Frequently Asked Questions About Real Estate Law
We have compiled a small list of commonly asked questions related to the sale of real estate, both residential and commercial. If you would like further clarification regarding any of these questions, or if you would like to discuss your own particular situation, please call 518-392-2555 or email us.
In New York State, it is customary for both the seller and purchaser to have their own attorney in a real estate transaction. The responsibilities of the seller’s attorney include to prepare and negotiate the terms of a real estate contract, prepare seller transfer documents, address title issues and existing liens, prepare a closing statement and represent the seller at the closing. The purchaser’s attorney will review and negotiate the terms of the seller’s contract, order a title search and title insurance, review title matters (including easements, restrictions and rights-of-way), review assessment and property tax figures, discuss the option of obtaining a new property survey, coordinate a closing with the mortgage company’s attorney, prepare a closing statement and represent the purchaser at the closing.
Expenses vary depending on whether you are the seller or the purchaser and also on the complexity of the transaction, type of real estate and whether financing is involved. A flat fee is often quoted for a straightforward transaction, but an hourly rate may be used if complications are likely to arise. At closing, the seller will pay a New York State transfer tax, and depending on location of the property, a county transfer tax. The seller also pays the real estate broker’s commission, as well as the balance of any existing mortgages or other liens affecting the property. The purchaser will pay the cost of recording the new deed and mortgage, the New York State mortgage tax (generally 1% of the amount of the mortgage), and bank fees associated with the mortgage. We review all of these expenses with the client early on in the transaction to ensure that he or she knows what to expect for total closing costs.
It is always a good idea to have a competent home inspector or contractor thoroughly inspect a home for defects prior to closing. Purchasers will typically have structural, pest, septic, water, radon and electrical inspections done either prior to signing a contract, or after signing the contract and pursuant to the inspection contingency in the contract.
When selling residential property in New York, a seller is normally required to either to give the purchaser a Property Condition Disclosure Statement; or, provide them with a $500.00 credit in lieu of this Statement. However, providing this Statement to a purchaser creates post-closing liability for the seller and it is always a good idea to discuss these options with your attorney to determine which option is best for you.
The Closing Disclosure, or “CD” as it is often referred to, is the result of new TRID banking regulations that have eliminated the standard Form HUD-1 Statement in an effort to create a more all-inclusive and easier to understand closing statement for home buyers obtaining mortgages. The extent to which the CD achieves this goal is open for debate. However, it is now what the banks will provide to borrowers to disclose loan costs, and we frequently review these disclosures with clients prior to closing to insure that the bank fees being charged are usual and accurate.

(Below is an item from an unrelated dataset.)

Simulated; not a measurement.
{"formula": "La2Sn2O7", "space_group": "Fd-3m", "property": "surface energy and band edges", "of": {"face": "(1 1 0)", "terminations": ["2 O, with LaSn at 0.34 Å beneath it as cut", "LaSnO3, with 2 O at 1.55 Å beneath it as cut"]}, "method": {"name": "r²SCAN on a slab, with HSE06 for the band edges that are marked so", "program": "dft", "known_error": "We haven't tested such a face's values against measurement."}, "notes": ["The surface stress is rough: in our test on one face of a metal, it went from 0.8 to 1.9 N/m with the mesh and the thickness.", "The cut breaks 9.8 La–O (2.32 to 2.63 Å) and 7.4 Sn–O (2.08 Å) bonds per nm², for the two new faces together.", "The slab's two sides differ, so its energy and stress are their means, and any pair of numbers is in the order of the terminations.", "The slab is bare and stoichiometric. A learned potential (PET-OMat) chose its cut and starting positions, from which r²SCAN relaxed it, with its middle held. A reconstruction may have been missed.", "The values leave out spin–orbit coupling.", "The remaining notes are on the crystal's structure and ground state.", "The gap in r²SCAN is typically 20 to 30% too narrow, by our tests."], "caution": "Some of these results are doubtful; see the notes after them.", "structure": {"origin_choice": 2, "cell": {"a": 10.728}, "sites": [["La", "16c", 0, 0, 0], ["Sn", "16d", 0.5, 0.5, 0.5], ["O", "8a", 0.125, 0.125, 0.125], ["O", "48f", 0.4201, 0.125, 0.125]], "relaxed_in": "r²SCAN", "starting_structure": "a calculated one from the Materials Project", "slab": {"atoms": 110, "thickness_A": 19.0, "surface_cell": {"a": 7.59, "b": 10.73, "gamma": 90.0}}}, "values": {"mean_surface_energy_J_per_m2": 1.48, "ionisation_energy_eV": null, "electron_affinity_eV": null, "mean_tensile_surface_stress_averaged_over_directions_N_per_m": 1.1, "outer_atoms_move_out_from_slab_middle_A": [{"O": -0.04}, {"La": -0.1, "Sn": -0.15, "O": {"least": -0.06, "greatest": 0.4}}]}, "ground_state": {"method": "r²SCAN", "program": "dft", "energy_above_hull_meV_per_atom": 0, "magnetic_order": "none"}, "notes_on_the_results": {"notes": ["Once relaxed, the slab seems to have an electric field inside, which tilts its levels from one face to the other. So its levels are unreliable, and aren't given as values.", "The slab has no gap, because its faces have states of their own or charge passes between them. Moments or a larger reconstruction could open a gap and lower the energy.", "The surface stress isn't converged with thickness: a thinner slab gives 1.3 N/m."]}, "run_times": {"this_property": ["The learned potential PET-OMat, first guess at the structure, which DFT may not use (22 atoms): 9 s on 4 vCPUs (AMD EPYC).", "The learned potential PET-OMat, screening and relaxations of candidate slabs, 5 runs: from 49 s (at most 128 atoms, 1 face) to 5.7 min (at most 128 atoms, 7 faces) on 16 vCPUs, summing to 13 min.", "r²SCAN single point, 16 runs: from 46 s (22 atoms, 704 k-points) to 39 min (176 atoms, 9 k-points, cell with vacuum) on 16 vCPUs, summing to 2.7 h.", "r²SCAN single point, 4 runs (22 atoms): from 14 s (36 k-points) to 26 s (90 k-points) on 4 vCPUs, summing to 78 s.", "r²SCAN single point, 6 runs (cell with vacuum): from 17 min (110 atoms, 32 k-points) to 2.8 h (176 atoms, 32 k-points) on 32 vCPUs (AMD EPYC), summing to 8.3 h.", "r²SCAN relaxation in a fixed cell, 5 runs (cell with vacuum): from 5.0 min (66 atoms, 6 k-points, 6 steps) to 82 min (110 atoms, 20 k-points, 9 steps) on 16 vCPUs (AMD EPYC), summing to 3.0 h.", "r²SCAN relaxation in a fixed cell (176 atoms, 15 k-points, cell with vacuum, 7 steps): 2.3 h on 32 vCPUs (AMD EPYC).", "r²SCAN single point with band energies (176 atoms, 32 k-points, bands at 15 k-points, cell with vacuum): 2.3 h on 32 vCPUs (AMD EPYC).", "r²SCAN single point with band energies, 2 runs (22 atoms, bands at 1 k-point): 5 s (3×3×3 k-mesh) and 6 s (16 k-points) on 4 vCPUs.", "HSE06 single point, 2 runs: 34 s (22 atoms, 16 k-points) and 2.3 h (66 atoms, 6 k-points, cell with vacuum) on 16 vCPUs (AMD EPYC).", "HSE06 single point, out of memory (110 atoms, 9 k-points, cell with vacuum): 70 s on 16 vCPUs (AMD EPYC).", "Together these used 547 vCPU-hours.", "These runs were for 6 cuts of its faces together."]}}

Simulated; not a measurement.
{"formula": "TaMoO4", "space_group": "Cmmm", "property": "surface energy and band edges", "of": {"face": "(1 0 0)", "termination": "O, with TaMoO2 at 1.42 Å beneath it as cut"}, "method": {"name": "r²SCAN+U (U = 2.7 eV on Mo) on a slab, with HSE06 for the band edges that are marked so", "program": "dft"}, "notes": ["The cut breaks 9.4 Ta–O (1.95 Å) bonds per nm², for the two new faces together.", "With a U, the d or f electrons at a face may have several states, and no other was sought.", "The slab is bare and stoichiometric. A learned potential (PET-OMat) chose its cut and starting positions, from which r²SCAN+U relaxed it, with its middle held.", "The values leave out spin–orbit coupling.", "The remaining notes are on the crystal's structure and ground state.", "The gap in r²SCAN+U may be too narrow, but a U on Mo or W can also open a gap in a crystal that is really a metal.", "r²SCAN+U can choose the wrong magnetic order, or give one to a crystal that really has none."], "caution": "Some of these results are doubtful; see the notes after them.", "values": {"surface_energy_J_per_m2": null, "ionisation_energy_eV": null, "electron_affinity_eV": null}, "structure": {"cell": {"a": 6.749, "b": 6.831, "c": 3.122}, "sites": [["Ta", "2a", 0, 0, 0], ["Mo", "2c", 0.5, 0, 0.5], ["O", "4g", 0.2895, 0, 0], ["O", "4j", 0, 0.1863, 0.5]], "relaxed_in": "r²SCAN+U (U = 2.7 eV on Mo)", "starting_structure": "a calculated one from the Alexandria database", "slab": {"atoms": 72, "thickness_A": 20.2, "surface_cell": {"a": 6.24, "b": 6.83, "gamma": 90.0}}}, "ground_state": {"method": "r²SCAN+U", "program": "dft", "energy_above_hull_meV_per_atom": 30, "magnetic_order": "antiferromagnetic"}, "notes_on_the_results": {"notes": ["The slab, or the cell that it's set against, may not have kept the crystal's state of spins and orbitals, since the slab has under a quarter of that cell's gap. So its figures are unreliable, and none is given as a value.", "The remaining notes are on the crystal's structure and ground state.", "The crystal lies 30 meV per atom above another structure of this formula, one from our own calculations in space group P-42_1m.", "A U works against bonds between atoms of Mo or W, and favours moments in their place: in our tests with r²SCAN, it removed the pairs of MoO₂'s measured structure, and took the real La₂Mo₂O₇ from 9 to 67 meV per atom above the hull. Here such atoms have moments and lie near enough to bond, so those moments, the structure and any gap may be false, and the crystal may seem more stable than it is."], "on_the_method": {"known_error": "None applies, since it gives no value."}}, "run_times": {"this_property": ["The learned potential PET-OMat, first guess at the structure, which DFT may not use (12 atoms): 8 s on 4 vCPUs (Intel Xeon).", "The learned potential PET-OMat, screening and relaxations of candidate slabs, 3 runs (at most 96 atoms): from 82 s (1 face) to 11 min (13 faces) on 16 vCPUs (AMD EPYC), summing to 14 min.", "r²SCAN+U relaxation in a fixed cell, 7 runs (spin-polarised, cell with vacuum): from 31 s (48 atoms, 9 k-points, 5 steps) to 4.5 min (72 atoms, 36 k-points, 8 steps) on 16 vCPUs (AMD EPYC), summing to 13 min.", "r²SCAN+U single point, 9 runs (spin-polarised): from 22 s (48 atoms, 6 k-points, cell with vacuum) to 3.2 min (72 atoms, 72 k-points, cell with vacuum) on 16 vCPUs (AMD EPYC), summing to 8.7 min.", "r²SCAN+U single point, 3 runs (spin-polarised): from 10 s (12 atoms, 96 k-points) to 38 s (48 atoms, 4 k-points, cell with vacuum) on 4 vCPUs (AMD EPYC), summing to 62 s.", "r²SCAN+U single point with band energies, 2 runs (72 atoms, spin-polarised, cell with vacuum): 77 s (12 k-points, bands at 16 k-points) and 1.7 min (10 k-points, bands at 22 k-points) on 16 vCPUs (AMD EPYC).", "r²SCAN+U single point with band energies (12 atoms, 54 k-points, bands at 1 k-point, spin-polarised): 6 s on 4 vCPUs (AMD EPYC).", "HSE06 single point with band energies (12 atoms, 54 k-points, bands at 7 k-points, spin-polarised): 28 s on 16 vCPUs (AMD EPYC).", "PBEsol+U single point (12 atoms, 3×3×3 k-mesh, spin-polarised): 4 s on 4 vCPUs (AMD EPYC).", "HSE06 single point, 4 runs (spin-polarised): from 41 s (12 atoms, 54 k-points) to 80 min (48 atoms, 12 k-points, cell with vacuum) on 16 vCPUs (AMD EPYC), summing to 2.2 h.", "Together these used 46 vCPU-hours.", "These runs were for 3 cuts of its faces together."]}}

A Quit Claim Deed conveys real estate to a grantee without any warranty of title by the grantor. This is as compared to a Full Warranty Deed where the grantor warrants title to a grantee, including the title of prior owners. A Bargain and Sale Deed is the deed type most commonly used in New York’s Hudson Valley. This type of Deed includes a title warranty from the current owner, but no warranty as to title of prior owners.
Section 1402-a of the New York Tax Law imposes a 1% tax on any sale of any residential property with a purchase price equal to or over $1,000,000.00. This tax is reported on the transfer tax return (form TP-584). Whereas transfer taxes are generally paid by the seller, the mansion tax is paid by the purchaser at the time of closing. If a portion of the property is non‑residential in character, it may be possible to allocate the purchase price between the residential and non-residential portion of the property, thereby reducing, or in some cases, eliminating this tax. However, the New York State Tax Department will frequently audit these allocations, so it is important to review all of the property details and regulations carefully with an attorney.
No. In most cases, both the seller and purchaser can avoid physically attending the closing by signing transfer documents ahead of time.